Other plot summaries also included references to a wife who had been badly burned in an accident and a daughter who had been sexually assaulted. So why not just reveal a little more? Well the reason, I can tell you, that the plot is so elusive is simple - if you understood the plot, it would ruin the film. It's one of those films you have to just watch because what you discover cannot be told, it must be seen. The film is possibly one of Almodóvar's darkest, simply because it is much more psychological than his others - the majority of the horror is implied not shown - and for that reason left me a little shaken at the big reveal. But be warned - like all Spanish cinema, this is not one for the faint hearted. This is a dark and sinister film that will mess with your head long after you've left the cinema.

For those brave enough to dare to see it, I can tell you that it is certainly another masterpiece to add to Almodóvar‘s list.
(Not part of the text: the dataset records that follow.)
BaMnS2O8 (P321); r2SCAN+U; shear modulus G 26 GPa; Young's modulus 61 GPa
Li2MgPd2 (R-3m); r2SCAN; shear modulus G 20 GPa; Young's modulus 56 GPa
SrMgS2 (R-3m); r2SCAN+rVV10; shear modulus G 38 GPa; Young's modulus 95 GPa
Sc3ZrCo2Ga2 (Pn-3m); r2SCAN; shear modulus G 57 GPa; Young's modulus 145 GPa
Ir5Y4 (P63/mmc); r2SCAN; shear modulus G 43 GPa; Young's modulus 116 GPa
Rb2CdO2 (P21/c); r2SCAN; shear modulus G 14 GPa; Young's modulus 38 GPa
Li4Ta7PoO22 (R-3); r2SCAN; shear modulus G 30 GPa; Young's modulus 85 GPa
Cd2O2H2ClF (Pmc21); r2SCAN+rVV10; shear modulus G 14 GPa; Young's modulus 38 GPa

## Hg2Mo2O7 [P-1, No. 2]
HISS results
theoretical largest gap near EF: 3.700 eV
theoretical highest occupied to lowest unoccupied eigenvalue gap: 3.700 eV

## CeSb [Fm-3m]
DFT-LDA results
remark: doubtful: it includes the strain energy of another functional's geometry
formation energy per atom: -0.92 eV per atom
observed: formation enthalpy = -253 kJ/mol (powder, 300 K, calorimetry)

First-principles data

- rock-salt AgCl [Fm-3m], +1.5% shear strain between [001] and [110]: PBE strain energy E$_s$ 0.131 meV atom⁻¹, τ$_{shear}$ 0.089 GPa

The film is beautifully executed as always, stunningly simplistic in its dialogue and action, the acting is flawless and like most Spanish films – completely intoxicating. I always relish the opportunity to see Antonio Banderas acting in his native tongue. There are no jokes here, just solid proof that the man is a brilliant actor, clearly wasted in Hollywood. This is also, I’m sure the first of many films starring the most recent addition to Almodovar‘s women – Elena Anaya.

If this is your first attempt into the world of Spanish cinema, I would advise caution and suggest starting with All About My Mother or Tie Me Up, Tie Me Down before seeing this one. If though, like me, you have seen and enjoyed many of the earlier films then this is a must see.

Spanish films have a tendency to grab you from the very beginning and keep you hooked long after the credits have finished rolling. This film will get under your imperfect human skin and stay there.